According to the PHP security thread, to whom was Miguel Cruz's original message addressed in the "To:" line?
(Page text)
[PHP] In Addition to [PHP] PHP Security

2002-04-29 Thread Jan Peuker

Sorry for answering with a new question.
But, what's if, say, the PHP-Parser crashes (or a filename is changed) and
Apache returns the source. How is it simply possible to store passwords
somewhere a httpd-users won't see it? (e.g. in the includes-Folder, am I
right?)
And are session-variables send per post or does the next script reads it
from the session-file so nobody can't read them?
Regars,

Jan Peuker

- Original Message -
From: Miguel Cruz [EMAIL PROTECTED]
To: Jay Fitzgerald [EMAIL PROTECTED]
Cc: [EMAIL PROTECTED]
Sent: Monday, April 29, 2002 8:33 PM
Subject: Re: [PHP] PHP Security


 On Mon, 29 Apr 2002, Jay Fitzgerald wrote:
  Can someone point me in the right direction in determining just how
secure
  PHP really is?

 What are you actually trying to find out?

 As far as actual security problems in PHP, where the interpreter behaves
 contrary to documentation when provided with extraordinary inputs, the
 team has been very responsive with fixes (in contrast with, say,
 Microsoft).
(End Page text)
(Data for analysis)
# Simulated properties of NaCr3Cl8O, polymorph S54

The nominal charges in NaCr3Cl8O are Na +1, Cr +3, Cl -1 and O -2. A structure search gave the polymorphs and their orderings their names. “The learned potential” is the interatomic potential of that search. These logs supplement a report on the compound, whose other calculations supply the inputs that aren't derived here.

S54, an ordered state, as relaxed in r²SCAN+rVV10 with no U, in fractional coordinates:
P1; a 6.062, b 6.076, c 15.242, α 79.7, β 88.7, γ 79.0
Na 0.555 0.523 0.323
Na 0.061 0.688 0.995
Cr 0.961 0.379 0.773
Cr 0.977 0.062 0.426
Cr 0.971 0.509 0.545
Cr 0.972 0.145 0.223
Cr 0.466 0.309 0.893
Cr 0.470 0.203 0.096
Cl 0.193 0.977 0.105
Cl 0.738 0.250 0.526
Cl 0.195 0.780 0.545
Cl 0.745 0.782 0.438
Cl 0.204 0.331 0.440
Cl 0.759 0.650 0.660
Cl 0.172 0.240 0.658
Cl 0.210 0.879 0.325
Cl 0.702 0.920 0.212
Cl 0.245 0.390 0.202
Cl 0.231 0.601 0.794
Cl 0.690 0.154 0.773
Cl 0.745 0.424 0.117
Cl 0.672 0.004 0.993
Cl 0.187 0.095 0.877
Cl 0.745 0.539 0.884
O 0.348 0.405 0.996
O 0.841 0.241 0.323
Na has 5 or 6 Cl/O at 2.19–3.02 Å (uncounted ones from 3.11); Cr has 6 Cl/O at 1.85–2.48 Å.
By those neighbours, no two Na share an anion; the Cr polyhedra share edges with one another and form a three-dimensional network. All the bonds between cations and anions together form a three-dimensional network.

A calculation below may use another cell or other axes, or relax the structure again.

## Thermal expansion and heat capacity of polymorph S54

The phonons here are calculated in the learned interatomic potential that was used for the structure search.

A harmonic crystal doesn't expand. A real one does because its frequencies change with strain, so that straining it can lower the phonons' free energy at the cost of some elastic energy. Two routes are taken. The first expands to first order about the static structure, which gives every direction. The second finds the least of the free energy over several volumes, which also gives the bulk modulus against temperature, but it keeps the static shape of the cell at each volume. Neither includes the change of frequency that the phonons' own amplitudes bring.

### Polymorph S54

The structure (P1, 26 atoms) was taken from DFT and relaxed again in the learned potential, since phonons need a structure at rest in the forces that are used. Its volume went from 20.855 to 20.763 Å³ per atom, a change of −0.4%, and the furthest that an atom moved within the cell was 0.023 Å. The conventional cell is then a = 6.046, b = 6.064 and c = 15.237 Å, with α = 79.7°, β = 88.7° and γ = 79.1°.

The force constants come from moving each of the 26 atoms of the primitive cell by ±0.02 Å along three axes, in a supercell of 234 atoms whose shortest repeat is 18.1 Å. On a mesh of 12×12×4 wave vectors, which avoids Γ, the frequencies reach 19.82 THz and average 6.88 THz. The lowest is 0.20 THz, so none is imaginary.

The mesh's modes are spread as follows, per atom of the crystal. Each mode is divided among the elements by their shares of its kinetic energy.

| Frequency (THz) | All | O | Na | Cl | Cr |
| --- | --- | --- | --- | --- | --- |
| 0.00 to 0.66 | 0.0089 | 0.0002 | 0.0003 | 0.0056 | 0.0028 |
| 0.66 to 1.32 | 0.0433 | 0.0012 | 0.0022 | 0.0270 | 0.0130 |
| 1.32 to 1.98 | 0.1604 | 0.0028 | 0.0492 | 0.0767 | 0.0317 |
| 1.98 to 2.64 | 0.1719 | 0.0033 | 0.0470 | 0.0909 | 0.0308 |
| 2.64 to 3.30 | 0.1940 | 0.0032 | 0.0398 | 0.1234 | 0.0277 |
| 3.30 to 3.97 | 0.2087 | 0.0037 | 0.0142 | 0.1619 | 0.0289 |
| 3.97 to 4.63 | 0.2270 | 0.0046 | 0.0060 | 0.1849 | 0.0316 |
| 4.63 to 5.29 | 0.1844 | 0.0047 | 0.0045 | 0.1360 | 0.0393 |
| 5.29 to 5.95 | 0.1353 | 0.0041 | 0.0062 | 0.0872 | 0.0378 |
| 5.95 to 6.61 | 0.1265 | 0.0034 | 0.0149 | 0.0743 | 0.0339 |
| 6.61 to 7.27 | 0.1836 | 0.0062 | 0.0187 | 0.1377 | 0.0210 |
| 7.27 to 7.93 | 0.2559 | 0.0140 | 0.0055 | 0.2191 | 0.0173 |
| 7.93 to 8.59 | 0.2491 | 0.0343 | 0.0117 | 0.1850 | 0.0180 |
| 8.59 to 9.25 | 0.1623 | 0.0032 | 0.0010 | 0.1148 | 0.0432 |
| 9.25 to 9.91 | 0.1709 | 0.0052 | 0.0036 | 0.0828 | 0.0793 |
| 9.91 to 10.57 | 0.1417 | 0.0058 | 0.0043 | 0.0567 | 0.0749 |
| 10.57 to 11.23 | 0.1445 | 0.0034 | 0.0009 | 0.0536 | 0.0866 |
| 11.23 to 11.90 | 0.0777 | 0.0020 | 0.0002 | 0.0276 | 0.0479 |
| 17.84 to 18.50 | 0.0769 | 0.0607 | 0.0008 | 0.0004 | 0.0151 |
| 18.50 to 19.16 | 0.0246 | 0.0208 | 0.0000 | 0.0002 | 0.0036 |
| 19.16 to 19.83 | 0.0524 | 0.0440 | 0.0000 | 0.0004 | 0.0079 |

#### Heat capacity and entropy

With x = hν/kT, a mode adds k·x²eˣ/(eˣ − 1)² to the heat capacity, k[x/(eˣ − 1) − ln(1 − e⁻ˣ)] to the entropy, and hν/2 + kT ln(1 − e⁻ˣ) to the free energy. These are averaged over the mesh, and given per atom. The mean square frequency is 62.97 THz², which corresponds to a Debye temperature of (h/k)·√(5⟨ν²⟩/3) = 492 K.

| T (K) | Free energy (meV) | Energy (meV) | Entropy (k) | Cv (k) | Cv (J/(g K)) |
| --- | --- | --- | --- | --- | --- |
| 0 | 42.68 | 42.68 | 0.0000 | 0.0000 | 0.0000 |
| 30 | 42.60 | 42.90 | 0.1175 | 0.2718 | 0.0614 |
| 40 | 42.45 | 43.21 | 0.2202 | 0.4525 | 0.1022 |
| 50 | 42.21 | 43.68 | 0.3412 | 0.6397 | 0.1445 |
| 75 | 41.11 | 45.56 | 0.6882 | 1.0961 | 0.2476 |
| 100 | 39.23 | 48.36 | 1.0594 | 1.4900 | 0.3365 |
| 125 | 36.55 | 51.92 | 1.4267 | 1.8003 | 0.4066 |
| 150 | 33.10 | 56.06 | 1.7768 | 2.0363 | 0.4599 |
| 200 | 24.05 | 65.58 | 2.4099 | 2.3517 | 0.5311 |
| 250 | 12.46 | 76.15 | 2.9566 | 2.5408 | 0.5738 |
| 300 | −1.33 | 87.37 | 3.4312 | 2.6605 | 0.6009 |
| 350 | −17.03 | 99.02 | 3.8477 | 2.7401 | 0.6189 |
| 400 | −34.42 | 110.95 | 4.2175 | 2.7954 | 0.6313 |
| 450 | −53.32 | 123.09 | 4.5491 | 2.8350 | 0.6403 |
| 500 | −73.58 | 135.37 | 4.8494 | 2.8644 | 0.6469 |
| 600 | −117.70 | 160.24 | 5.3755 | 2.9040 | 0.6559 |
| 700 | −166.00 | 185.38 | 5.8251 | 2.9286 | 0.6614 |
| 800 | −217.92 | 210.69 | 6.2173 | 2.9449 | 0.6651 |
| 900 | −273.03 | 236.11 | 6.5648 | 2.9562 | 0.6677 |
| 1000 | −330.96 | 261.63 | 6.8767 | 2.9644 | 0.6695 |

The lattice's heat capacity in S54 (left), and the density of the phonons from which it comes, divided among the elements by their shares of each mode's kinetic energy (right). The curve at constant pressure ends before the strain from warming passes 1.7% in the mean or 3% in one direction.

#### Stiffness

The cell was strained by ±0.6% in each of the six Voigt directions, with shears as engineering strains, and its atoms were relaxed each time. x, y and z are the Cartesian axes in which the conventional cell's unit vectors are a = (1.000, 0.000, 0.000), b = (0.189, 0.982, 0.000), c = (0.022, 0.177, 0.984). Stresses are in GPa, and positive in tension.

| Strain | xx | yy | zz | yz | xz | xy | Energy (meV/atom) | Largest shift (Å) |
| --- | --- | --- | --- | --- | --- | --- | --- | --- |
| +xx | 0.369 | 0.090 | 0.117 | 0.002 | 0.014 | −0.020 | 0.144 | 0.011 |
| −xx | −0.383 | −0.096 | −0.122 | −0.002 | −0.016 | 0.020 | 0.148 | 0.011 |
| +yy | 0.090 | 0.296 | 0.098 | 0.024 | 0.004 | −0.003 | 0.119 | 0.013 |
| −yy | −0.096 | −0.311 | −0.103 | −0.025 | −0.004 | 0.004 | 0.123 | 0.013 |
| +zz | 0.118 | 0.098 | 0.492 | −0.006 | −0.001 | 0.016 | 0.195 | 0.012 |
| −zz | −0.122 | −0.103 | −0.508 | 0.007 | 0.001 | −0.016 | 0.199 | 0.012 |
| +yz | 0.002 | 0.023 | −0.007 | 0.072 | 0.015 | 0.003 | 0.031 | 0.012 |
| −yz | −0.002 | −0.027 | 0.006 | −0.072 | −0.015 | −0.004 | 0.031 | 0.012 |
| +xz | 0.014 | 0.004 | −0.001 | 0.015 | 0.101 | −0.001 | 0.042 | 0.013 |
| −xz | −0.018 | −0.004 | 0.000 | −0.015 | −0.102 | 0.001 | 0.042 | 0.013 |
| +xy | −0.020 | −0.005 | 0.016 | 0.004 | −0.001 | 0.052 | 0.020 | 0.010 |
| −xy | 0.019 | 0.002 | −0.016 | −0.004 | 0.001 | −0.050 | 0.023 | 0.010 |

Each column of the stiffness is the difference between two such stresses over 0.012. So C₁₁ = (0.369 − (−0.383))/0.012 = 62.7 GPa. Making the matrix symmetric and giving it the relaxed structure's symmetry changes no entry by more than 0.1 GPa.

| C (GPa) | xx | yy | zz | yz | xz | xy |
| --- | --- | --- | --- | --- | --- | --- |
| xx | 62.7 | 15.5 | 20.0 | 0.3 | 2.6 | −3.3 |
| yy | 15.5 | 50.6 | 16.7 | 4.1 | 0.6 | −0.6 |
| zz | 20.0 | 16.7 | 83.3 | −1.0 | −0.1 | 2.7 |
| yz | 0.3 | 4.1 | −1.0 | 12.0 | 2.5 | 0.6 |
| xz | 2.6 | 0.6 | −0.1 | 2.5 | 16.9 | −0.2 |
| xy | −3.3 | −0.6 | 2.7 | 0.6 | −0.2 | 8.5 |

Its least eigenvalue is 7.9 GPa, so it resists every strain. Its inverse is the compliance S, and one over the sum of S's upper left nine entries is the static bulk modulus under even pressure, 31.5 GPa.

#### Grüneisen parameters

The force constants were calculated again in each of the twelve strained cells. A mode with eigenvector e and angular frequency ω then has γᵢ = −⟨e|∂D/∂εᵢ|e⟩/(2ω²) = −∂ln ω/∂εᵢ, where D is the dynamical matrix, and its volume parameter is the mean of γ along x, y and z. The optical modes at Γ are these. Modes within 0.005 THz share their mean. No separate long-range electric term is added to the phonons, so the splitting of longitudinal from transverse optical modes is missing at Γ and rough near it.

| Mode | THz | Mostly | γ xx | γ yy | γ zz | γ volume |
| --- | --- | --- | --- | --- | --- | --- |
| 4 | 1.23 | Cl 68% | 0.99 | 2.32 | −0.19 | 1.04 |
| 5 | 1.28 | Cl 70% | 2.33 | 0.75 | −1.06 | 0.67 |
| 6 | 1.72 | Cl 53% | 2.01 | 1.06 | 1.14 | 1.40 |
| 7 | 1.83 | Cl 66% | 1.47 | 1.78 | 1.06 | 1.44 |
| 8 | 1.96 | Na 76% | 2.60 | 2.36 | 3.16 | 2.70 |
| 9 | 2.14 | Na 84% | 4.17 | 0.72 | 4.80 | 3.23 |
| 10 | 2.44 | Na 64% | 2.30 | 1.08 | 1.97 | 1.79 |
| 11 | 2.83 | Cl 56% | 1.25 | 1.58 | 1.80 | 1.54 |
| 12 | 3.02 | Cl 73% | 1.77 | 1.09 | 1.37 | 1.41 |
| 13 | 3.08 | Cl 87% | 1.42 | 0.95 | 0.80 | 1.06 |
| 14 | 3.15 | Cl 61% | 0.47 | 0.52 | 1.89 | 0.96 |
(End Data for analysis)
Solution to the problem: Jay Fitzgerald